Former Fox Group chairman Peter Chernin’s multi-label North Road Co. – responsible for the “Planet of the Apes” franchise, a slew of Academy Award-nominated features and the hit reality show “Love is Blind” – was sold to leading French studio Mediawan.
Mediawan’s second North American deal brings the two production giants’ combined annual volume to $2 billion across almost 100 independent companies spanning 15 countries, including the U.S., France, Germany, the U.K., Spain, Italy, Australia, Mexico and Turkey.
Finances for the acquisition, announced Jan. 30, were not disclosed, and neither company responded to requests for comment. The deal, paid mostly in stock, valued North Road at roughly $900 million, the New York Times reported.
Mediawan, led by veteran TV producer Pierre-Antoine Capton, first drew the U.S. into its global expansion spree in 2022 when it acquired Brad Pitt’s Plan B Entertainment. Last year, it snagged a 51% majority stake in British-Australian indie production shop See-Saw Films, known for the thriller series “Slow Horses,” and formed a joint venture with Margot Robbie’s LuckyChap Entertainment.
As the French studio’s North America hub, North Road will contribute its portfolio across scripted and unscripted content from affiliate media entities including Mexican studio Perro Azul, Kinetic Content, Words + Pictures, Karga Seven and Two One Five Entertainment.
Chernin, who founded North Road in 2022, will stay as the firm’s non-executive chairman and join Mediawan’s board. North Road will also keep its chief executive, Scott Manson, previously of SB Projects and HYBE America.
A competitive edge
In a statement following the announcement, Chernin reflected on a career of following the entertainment industry’s trajectory into today’s streaming era – recently propelled by Netflix’s landmark Warner Bros. Discovery buy.
“The platforms have all become global buyers,” Chernin said. “It’s time for a global content company with leadership in geographies all over the world to maximize the potential of this new landscape.”

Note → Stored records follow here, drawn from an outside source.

Relaxed structures: Cd3BiNAs2

Hydrostatic pressure was applied to Cd3BiNAs2. The atoms and the lattice relaxed at each pressure.

Cd3BiNAs2 (P-6m2), unstable to distortion according to a learned potential, relaxed in PBE (SIESTA):
{"group": "P-6m2", "cell": {"a": 4.433, "c": 11.328}, "sites": [["As", "2i", "2/3", "1/3", 0.274], ["Bi", "1e", "2/3", "1/3", 0], ["Cd", "1f", "2/3", "1/3", 0.5], ["Cd", "2g", 0, 0, 0.2149], ["N", "1a", 0, 0, 0]]}

Cd3BiNAs2 (P-6m2), at 1.5 GPa, relaxed in r2SCAN (VASP):
{"group": "P-6m2", "cell": {"a": 4.359, "c": 11.001}, "sites": [["As", "2i", "2/3", "1/3", 0.2743], ["Bi", "1e", "2/3", "1/3", 0], ["Cd", "1f", "2/3", "1/3", 0.5], ["Cd", "2g", 0, 0, 0.218], ["N", "1a", 0, 0, 0]]}

Cd3BiNAs2 (P-6m2), at 1.5 GPa, relaxed in LDA (VASP):
{"group": "P-6m2", "cell": {"a": 4.272, "c": 10.933}, "sites": [["As", "2i", "2/3", "1/3", 0.2742], ["Bi", "1e", "2/3", "1/3", 0], ["Cd", "1f", "2/3", "1/3", 0.5], ["Cd", "2g", 0, 0, 0.2148], ["N", "1a", 0, 0, 0]]}

Cd3BiNAs2 (P-6m2), at 1.5 GPa, relaxed in PBE (SIESTA):
{"group": "P-6m2", "cell": {"a": 4.39, "c": 11.24}, "sites": [["As", "2i", "2/3", "1/3", 0.2744], ["Bi", "1e", "2/3", "1/3", 0], ["Cd", "1f", "2/3", "1/3", 0.5], ["Cd", "2g", 0, 0, 0.2153], ["N", "1a", 0, 0, 0]]}

Cd3BiNAs2 (P-6m2), at 3 GPa, relaxed in r2SCAN (VASP):
{"group": "P-6m2", "cell": {"a": 4.322, "c": 10.943}, "sites": [["As", "2i", "2/3", "1/3", 0.2745], ["Bi", "1e", "2/3", "1/3", 0], ["Cd", "1f", "2/3", "1/3", 0.5], ["Cd", "2g", 0, 0, 0.2182], ["N", "1a", 0, 0, 0]]}

Cd3BiNAs2 (P-6m2), at 3 GPa, relaxed in LDA (VASP):
{"group": "P-6m2", "cell": {"a": 4.239, "c": 10.877}, "sites": [["As", "2i", "2/3", "1/3", 0.2745], ["Bi", "1e", "2/3", "1/3", 0], ["Cd", "1f", "2/3", "1/3", 0.5], ["Cd", "2g", 0, 0, 0.215], ["N", "1a", 0, 0, 0]]}

Cd3BiNAs2 (P-6m2), at 3 GPa, relaxed in PBE (SIESTA):
{"group": "P-6m2", "cell": {"a": 4.353, "c": 11.153}, "sites": [["As", "2i", "2/3", "1/3", 0.2745], ["Bi", "1e", "2/3", "1/3", 0], ["Cd", "1f", "2/3", "1/3", 0.5], ["Cd", "2g", 0, 0, 0.2159], ["N", "1a", 0, 0, 0]]}

Cd3BiNAs2 (P-6m2), at 4.5 GPa, relaxed in r2SCAN (VASP):
{"group": "P-6m2", "cell": {"a": 4.29, "c": 10.892}, "sites": [["As", "2i", "2/3", "1/3", 0.2747], ["Bi", "1e", "2/3", "1/3", 0], ["Cd", "1f", "2/3", "1/3", 0.5], ["Cd", "2g", 0, 0, 0.2182], ["N", "1a", 0, 0, 0]]}

Cd3BiNAs2 (P-6m2), at 4.5 GPa, relaxed in LDA (VASP):
{"group": "P-6m2", "cell": {"a": 4.21, "c": 10.827}, "sites": [["As", "2i", "2/3", "1/3", 0.2748], ["Bi", "1e", "2/3", "1/3", 0], ["Cd", "1f", "2/3", "1/3", 0.5], ["Cd", "2g", 0, 0, 0.2151], ["N", "1a", 0, 0, 0]]}

Cd3BiNAs2 (P-6m2), at 4.5 GPa, relaxed in PBE (SIESTA):
{"group": "P-6m2", "cell": {"a": 4.318, "c": 11.09}, "sites": [["As", "2i", "2/3", "1/3", 0.2748], ["Bi", "1e", "2/3", "1/3", 0], ["Cd", "1f", "2/3", "1/3", 0.5], ["Cd", "2g", 0, 0, 0.2157], ["N", "1a", 0, 0, 0]]}

Cd3BiNAs2 (P-6m2), at 6 GPa, relaxed in r2SCAN (VASP):
{"group": "P-6m2", "cell": {"a": 4.26, "c": 10.843}, "sites": [["As", "2i", "2/3", "1/3", 0.275], ["Bi", "1e", "2/3", "1/3", 0], ["Cd", "1f", "2/3", "1/3", 0.5], ["Cd", "2g", 0, 0, 0.2182], ["N", "1a", 0, 0, 0]]}

Cd3BiNAs2 (P-6m2), at 6 GPa, relaxed in LDA (VASP):
{"group": "P-6m2", "cell": {"a": 4.183, "c": 10.782}, "sites": [["As", "2i", "2/3", "1/3", 0.2751], ["Bi", "1e", "2/3", "1/3", 0], ["Cd", "1f", "2/3", "1/3", 0.5], ["Cd", "2g", 0, 0, 0.2151], ["N", "1a", 0, 0, 0]]}

Cd3BiNAs2 (P-6m2), at 6 GPa, relaxed in PBE (SIESTA):
{"group": "P-6m2", "cell": {"a": 4.29, "c": 11.024}, "sites": [["As", "2i", "2/3", "1/3", 0.275], ["Bi", "1e", "2/3", "1/3", 0], ["Cd", "1f", "2/3", "1/3", 0.5], ["Cd", "2g", 0, 0, 0.2161], ["N", "1a", 0, 0, 0]]}

Relaxed structures: CuAlO2

In CuAlO2, a fraction x of the Cu atoms was replaced by Ag. Every composition used one cell of 12 atoms with 3 of these sites, and the atoms and the lattice relaxed.

Cu2AgAl3O6 (C2/m), relaxed in r2SCAN (VASP):
{"group": "C2/m", "cell": {"a": 4.947, "b": 8.554, "c": 6.039, "beta": 105.61}, "sites": [["Ag", "2a", 0, 0, 0], ["Al", "2d", 0, 0.5, 0.5], ["Al", "4h", 0, 0.1678, 0.5], ["Cu", "4g", 0, 0.3315, 0], ["O", "4i", 0.1207, 0, 0.3488], ["O", "8j", 0.1081, 0.3314, 0.3277]]}

Cu2AgAl3O6 (C2/m), relaxed in PBEsol (VASP):
{"group": "C2/m", "cell": {"a": 4.956, "b": 8.572, "c": 6.02, "beta": 105.75}, "sites": [["Ag", "2a", 0, 0, 0], ["Al", "2d", 0, 0.5, 0.5], ["Al", "4h", 0, 0.168, 0.5], ["Cu", "4g", 0, 0.3314, 0], ["O", "4i", 0.1197, 0, 0.3473], ["O", "8j", 0.1077, 0.3316, 0.3266]]}

Cu2AgAl3O6 (C2/m), relaxed in LDA (Quantum ESPRESSO):
{"group": "C2/m", "cell": {"a": 4.904, "b": 8.48, "c": 5.966, "beta": 105.71}, "sites": [["Ag", "2a", 0, 0, 0], ["Al", "2d", 0, 0.5, 0.5], ["Al", "4h", 0, 0.1682, 0.5], ["Cu", "4g", 0, 0.3315, 0], ["O", "4i", 0.1197, 0, 0.3471], ["O", "8j", 0.1075, 0.3316, 0.3257]]}

CuAg2Al3O6 (C2/m), relaxed in PBEsol (VASP):
{"group": "C2/m", "cell": {"a": 4.974, "b": 8.604, "c": 6.166, "beta": 105.39}, "sites": [["Ag", "4g", 0, 0.334, 0], ["Al", "2d", 0, 0.5, 0.5], ["Al", "4h", 0, 0.1656, 0.5], ["Cu", "2a", 0, 0, 0], ["O", "4i", 0.1056, 0, 0.3248], ["O", "8j", 0.1174, 0.335, 0.3448]]}

CuAg2Al3O6 (C2/m), relaxed in LDA (Quantum ESPRESSO):
{"group": "C2/m", "cell": {"a": 4.922, "b": 8.514, "c": 6.113, "beta": 105.35}, "sites": [["Ag", "4g", 0, 0.334, 0], ["Al", "2d", 0, 0.5, 0.5], ["Al", "4h", 0, 0.1655, 0.5], ["Cu", "2a", 0, 0, 0], ["O", "4i", 0.1053, 0, 0.3238], ["O", "8j", 0.1173, 0.3349, 0.3445]]}

Relaxed structures: SrZrO3

In SrZrO3, every Zr atom was replaced by Ti, Ru, Sn or Hf. Each began in the structure of SrZrO3, and the atoms and the lattice relaxed within its symmetry.

SrTiO3 (I4/mcm), held on the lattice of SrZrO3, relaxed in PBE:
{"group": "I4/mcm", "cell": {"a": 5.81, "c": 8.396}, "sites": [["O", "4a", 0, 0, 0.25], ["O", "8h", 0.2479, 0.2521, 0], ["Sr", "4b", 0, 0.5, 0.25], ["Ti", "4c", 0, 0, 0]]}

With North Road under its wing, Mediawan is hoping to strengthen its position as a “trusted partner” to streaming platforms and content distributors, Capton said in a statement.
The acquisition will allow the studios to compete more closely with legacy media companies for streaming deals, said Tom Nunan, a former studio head and co-head of the graduate producers’ program at UCLA’s School of Theater, Film and Television.
“The endgame I see with Mediawan taking controlling interest in Plan B and recently doing this gigantic consolidation with North Road is they want to be a meaningful player in English-language content around the world,” he said.
Chernin’s independent labels are among the few with the credibility and ambition needed to consistently deliver sought-after content, Nunan said. Mediawan’s backing is a vote of confidence in North Road’s future projects, he said, and a win-win deal offering the latter capital without sacrificing its independence.
“It’s not just the money that North Road is getting from Mediawan; it’s the access North Road has to other financing engines to finance their own content,” Nunan said. “One plus one – Mediawan plus North Road – equals three. The total is greater than the sum its parts.”